Tuesday, October 13, 2009

REO head scratcher

REOs are popular - particularly if you're a buyer with a whole lot of cash who can outbid the other prospective buyers. But it doesn't necessarily mean that REOs are a good deal. Take this example in San Clemente...

137 Avenida Adobe, 92672
Asking price: $389,000
Previous sales price: $44,687 (bank)
Previous sales date: 6/9/09

Beds: 2
Baths: 2
Sq. Ft.: 1,190
$/Sq. Ft.: $327
Lot Size: 1,199 Sq. Ft.
Property Type:Condominium
Style:Contemporary/Modern
Stories:2
Floor:1
View:Ocean
Year Built: 1973
Community: San Clemente Southeast
County: Orange
MLS#: F1814687
Source: SoCalMLS
Status: Active
On Redfin: 83 days
From listing: REO/Bank Owned. Incredible location, ocean view from private balcony. Property features new paint and new carpet.

There is only one photo with the listing. The previous sales price prior to the bank repo was $500,000 in 2007 - in other words, $420 per square foot for the 25-year-old condo. Obviously, that sales price was not sustainable and now the bank is asking $111,000 below the sales price from two years ago.

But is the current asking price actually a good deal at $389,000? We seem to be programmed here in So Cal, particularly Orange County, to assume that anything below $400k is "cheap" by comparison to the many expensive properties.

But let's look at the 1999 sales price - a decade ago, this property sold for $157,000.You might believe real estate was at least a bit overpriced then, which is a fair argument.

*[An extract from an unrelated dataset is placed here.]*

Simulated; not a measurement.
{"formula": "Ba3Zn2NpO9", "space_group": "P-3m1", "property": "orbital make-up of the electronic states", "method": {"name": "r²SCAN, with Löwdin's projections of the states", "program": "our DFT code", "known_error": "In our tests on 61 crystals, our DFT code and VASP agreed within 0.05 eV on a centre and 1 point on a share nine times in ten, but another choice of orbitals often changes a share by 10 to 60% of itself, and typically moves a centre by 0.1 eV, or by 0.3 for an early metal's d and 0.7 for a metal's p."}, "notes": ["Our DFT code projects the states on free atoms' orbitals, made orthogonal by Löwdin's method, and our own script averages over energy, so counts and shares are approximate.", "A shell's centre is the mean energy of the middle 80% of its filled states, over all its element's atoms, and its marks are the means around their 10% and 90% points. Its count includes its share of the bonds, so a formally empty shell has one too.", "What a shell has below the lowest energy that is counted, as in the 2s bands of N, O and F, is left out, so its count can be short.", "In our tests against measurement (in arXiv:1505.05245 and arXiv:2007.11150), r²SCAN put the d states of Zn and Cd 1.6 to 3.2 eV too high.", "Energies are from the Fermi level, and states are counted down to −12 eV, or −17 for Ba 5p and Zn 3d. A shell may have gaps between its marks, so its centre is a mean and needn't be a level. Weight in a distant band can pull a mark far out, and the centre too.", "In reality the 5f states of Np are much changed by spin–orbit coupling and by correlation, which are left out, so their figures are only a rough guide.", "Densities of states are of both spins, and are converged to about 5%, except beside narrow peaks and in dips. Those at the Fermi level are averaged over about 0.1 eV, so beside a steep edge they take in its tail.", "The rest of the states lies in shells that aren't named, such as most elements' outer s, or in no orbital, as between the atoms. Most metals' empty p shells aren't projected on, so their neighbours' counts and shares take in part of that weight.", "The empty d shell of Ba is projected on for the shares, and not for the counts.", "The d shells of Ba and Np are wide enough to take in part of the neighbours' states, so their weight in the filled states and at the Fermi level can be too high.", "These states are calculated without spin–orbit coupling, which would split Ba 5p.", "The remaining notes are on the crystal's structure and ground state.", "Without a U, r²SCAN can turn an insulating oxide or halide with moments into a metal.", "r²SCAN can give a metal moments that are too large, or that the real one lacks, and can choose the wrong order."], "caution": "The crystal's structure or ground state is in some doubt; see the notes after the results.", "values": {"filled_shells": {"Ba 5p": {"electrons_per_atom": 5.9, "centre_eV": -11.17, "lower_mark_eV": -11.5, "upper_mark_eV": -10.1}, "Zn 3d": {"electrons_per_atom": 9.9, "centre_eV": -5.38, "lower_mark_eV": -6.1, "upper_mark_eV": -3.4}, "Np 6d": {"electrons_per_atom": 1.9, "centre_eV": -4.24, "lower_mark_eV": -8.1, "upper_mark_eV": -3.4}, "Np 5f": {"electrons_per_atom": 3.5, "centre_eV": -3.04, "lower_mark_eV": -4.1, "upper_mark_eV": -1.2}, "O 2p": {"electrons_per_atom": 5.0, "centre_eV": -2.62, "lower_mark_eV": -5.1, "upper_mark_eV": -1.0}}, "states_at_the_fermi_level_per_eV_per_atom": 0.13, "mean_states_per_eV_per_atom_in_ranges_from_the_fermi_level": {"−1.5 to 0 eV": 0.61, "−0.3 to 0 eV": 0.047, "0 to 0.3 eV": 0.64, "0 to 1.5 eV": 0.4}, "shares_at_the_fermi_level_percent": {"O 2p": 71, "Np 5f": 14, "Zn 3d": 11, "Ba 5d": 1, "the rest": 3}, "states_at_the_fermi_level_per_eV_per_atom_of_its_element": {"Ba 5d": 0.007, "Zn 3d": 0.1, "Np 6d": 0.002, "Np 5f": 0.27, "O 2p": 0.15}}, "structure": {"cell": {"a": 5.807, "c": 7.307}, "sites": [["Ba", "1a", 0, 0, 0], ["Ba", "2d", "1/3", "2/3", 0.3029], ["Zn", "2d", "1/3", "2/3", 0.8483], ["Np", "1b", 0, 0, 0.5], ["O", "3e", 0.5, 0, 0], ["O", "6i", 0.1629, 0.8371, 0.6602]], "relaxed_in": "r²SCAN", "starting_structure": "a calculated one from the Alexandria database"}, "ground_state": {"method": "r²SCAN", "program": "our DFT code", "energy_above_hull_meV_per_atom": 74, "magnetic_order": "ferromagnetic", "kind_of_order_is_decided_in_this_method": false}, "notes_on_the_results": {"notes": ["Within 1.5 eV of the Fermi level the density of states, per eV and atom and averaged over about 0.1 eV, is highest (1.62) at +1.25 eV. It stays above half of that from +1.18 to +1.38 eV. Unaveraged, it is under 0.002, as in a gap or a very light band, from about +0.42 to +1.17 eV.", "The remaining notes are on the crystal's structure and ground state.", "The magnetic order is undecided, since the lowest states are too close to rank with confidence.", "Spin–orbit coupling takes the ground state's density of states at the Fermi level from 0.13 to 0.19 per eV per atom."]}, "run_times": {"this_property": ["Our DFT code, r²SCAN single point with density of states, 2 runs (15 atoms, 245 k-points, 1,521-point k-mesh for the density of states, spin-polarised): 52 s to 1.7 min each on 16 vCPUs (Intel Xeon).", "Of these, the runs added for the analysis of the shells (methods run: r²SCAN) used 27 vCPU-minutes.", "Of these, the runs added for the analysis of the Fermi level (methods run: r²SCAN) used 14 vCPU-minutes.", "A calculation may also rest on runs that weren't added for it."]}}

But for our sake here, we're going to assume that sales price was a totally fair price back then. For the current asking price of $389,000 to be the "true" value of the property today, the property would have had to appreciate by about 9.5% per year, every year in the past decade from 1999-2009.

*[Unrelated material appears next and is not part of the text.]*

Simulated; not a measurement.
{"material": "amorphous B₀.₇Hf₀.₃O₁N₀.₄₃ on monolayer MoS₂", "family": "amorphous insulators on monolayer channels", "design": {"channel": "MoS2", "host": "B", "guest": "Hf", "share": 0.3, "nitrogen": 0.3}, "what": "band alignment of amorphous B₀.₇Hf₀.₃O₁N₀.₄₃ and monolayer MoS₂, as the mean of 16 stacks", "method": "A stack is periodic, with one perfect trigonal prismatic sheet of 12 formula units between the two faces of a film of the insulator. The film was melted and quenched alone by the learned potential PET-MAD, with every mass set to 25 u, and four hydrogens on each face, which extra anions balance (two H₂O in an oxide). Restraints kept it within 21 Å, the anions apart, and each hydrogen on an anion near its face. That potential, with D3's dispersion, laid the sheet on the film and set the stack's height. Then r²SCAN+rVV10 relaxed its atoms for up to about eight steps at Γ, and r²SCAN at one other k-point lined up the sheet and the film's middle by the potentials at their atoms. The insulator's edges are medians over 6 cells of the glass alone, which PET-MAD quenched and r²SCAN relaxed. They are from PBE0 with 1/ε∞ of exact exchange, in one snapshot of PET-MAD's zero-point and 300 K vibrations. The sheet is cut from the 2H crystal, as r²SCAN+rVV10 relaxes that. Its edges are the free sheet's in HSE06, each moved as spin–orbit coupling moves r²SCAN's. The code is our DFT code, but for the crystal, the spin–orbit shifts and the glass's ε∞, which are VASP's. The optical permittivity is from r²SCAN in VASP.", "check_against_measurements": {"summary": "This method failed its check, against 20 barriers for holes by photoemission on MoS₂ and WS₂ of one or more layers. A change of insulator was 1.31 eV off (root mean square), where 0.5 was allowed and predicting no change gives 1.28. The values were 1.0 eV off, and the worst, one each of TiO₂ and ZnO, 2.5 eV. Three changes of channel on silica were 0.95 eV off, against 0.57. Six conduction edges by internal photoemission were from 0.4 eV too low to 1.4 eV too high. These figures are from before hydrogen was tethered to the anions in the melt. The channel's gap, which the barrier for electrons subtracts, is unchecked, as are the density, the permittivity and the bonds.", "properties": {}}, "caveats": ["The barriers rest on the dipoles of the film's faces, which the potential and the assumed amount of hydrogen set, and the standard errors leave that out. The potential feels no long-range field, and nothing keeps a film unpolarised. So a stack's barriers are for the film's middle, between faces whose own can differ by 2 eV. An insulator that is grown on a sheet may meet it quite differently, and its screening of the sheet's gap isn't included.", "A stack has a gap if r²SCAN gives it over 0.3 eV at its one k-point. The others are averaged in, and the mean is unsound if they are the majority.", "By our own rule, a cell is partly crystallised if its cations' strongest Bragg peak is over half a perfect crystal's. Glassy ones have 0.15 to 0.4 of it, and some lie between.", "The hybrid's gaps of these glasses can miss those of real films by about 2 eV either way. Silica's is 9.9 eV against a measured 8.9 (Afanas'ev and Stesmans, 2000).", "The quick quench leaves defects in some films, such as molecules of water, or silicon with under four anions."], "percent_of_stacks_with_a_gap": 100.0, "channel_gap_ev": 2.088, "values": {"electron_barrier_ev": 2.677, "hole_barrier_ev": 1.661, "insulator_gap_ev": 6.426, "density_g_cm3": 4.388, "optical_permittivity": 3.113}, "standard_errors_of_sampling": {"electron_barrier_ev": 0.171, "hole_barrier_ev": 0.153, "insulator_gap_ev": 0.101, "density_g_cm3": 0.101, "optical_permittivity": 0.073}, "standard_deviation_between_stacks_ev": 0.583, "with_the_glass_edges_from": {"r2scan": {"electron_barrier_ev": 1.685, "hole_barrier_ev": 0.309}, "hse06": {"electron_barrier_ev": 2.017, "hole_barrier_ev": 0.904}, "dielectric_dependent_pbe0_at_rest": {"electron_barrier_ev": 2.604, "hole_barrier_ev": 1.683}}, "partly_crystallised_but_counted_with_the_rest": {"stacks": "0 of 16", "cells_of_the_glass": "0 of 6"}, "estimate_for_four_sheets": {"how": "No such stack was calculated. Four free sheets' edges are placed by the potentials at their outermost sheet's atoms, in the monolayer's line-up. They are from a 6×6 k-mesh, which can widen the gap by about 0.1 eV.", "electron_barrier_ev": 2.685, "hole_barrier_ev": 2.201, "channel_gap_ev": 1.541}, "definitions": "The barrier for holes is the channel's valence edge less the insulator's, and that for electrons is the insulator's conduction edge less the channel's. By our own rule, the glass's valence edge passes over one filled level for every 20 anions, which in oxides usually puts it 0.2 to 0.7 eV under the highest, and with nitrogen can put it further. Its conduction edge passes over up to as many empty levels that are spread over fewer than ten atoms.", "run_times": ["r²SCAN and HSE06 on the channel in our DFT code, 2 runs (3 to 12 atoms): 8 to 30 s each on 16 vCPUs (AMD EPYC, Intel Xeon).", "melt, quench and vibrations of the glass with PET-MAD, 6 runs (122 atoms): 2,668 to 2,915 s each on 4 vCPUs (AMD EPYC).", "r²SCAN relaxation of the glass in our DFT code, 6 runs (122 atoms): 206 to 900 s each on 16 vCPUs (AMD EPYC).", "levels of the glass in our DFT code, once with HSE06 and twice with dielectric-dependent PBE0, 6 runs (122 atoms): 377 to 585 s each on 16 vCPUs (AMD EPYC, Intel Xeon).", "melt and quench of the film with PET-MAD, 16 runs (148 atoms): 1,436 to 3,678 s each on 4 vCPUs (AMD EPYC, Intel Xeon).", "relaxation of the sheet on the film with PET-MAD and D3, 16 runs (184 atoms): 449 to 815 s each on 4 vCPUs (AMD EPYC).", "r²SCAN+rVV10 relaxation of the stack in our DFT code, 16 runs (184 atoms): 86 to 371 s each on 16 vCPUs (AMD EPYC, Intel Xeon)."]}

Bubble or no bubble, nearly 10% per year is incredibly high. Still, we wouldn't be surprised if someone eventually steps up to buy it for (almost) that price.

1 comments:

Anonymous said...

What I've heard is if a bank gets an offer for a property and the cash buyer is lower than the highest offer which is a financed deal, the cash buyer typically will win the deal.

The banks don't want to risk the deal will drop through and find comfort in knowing its "for sure" with the cash buyer.

Maybe others in the industry can add their inputs..Thanks.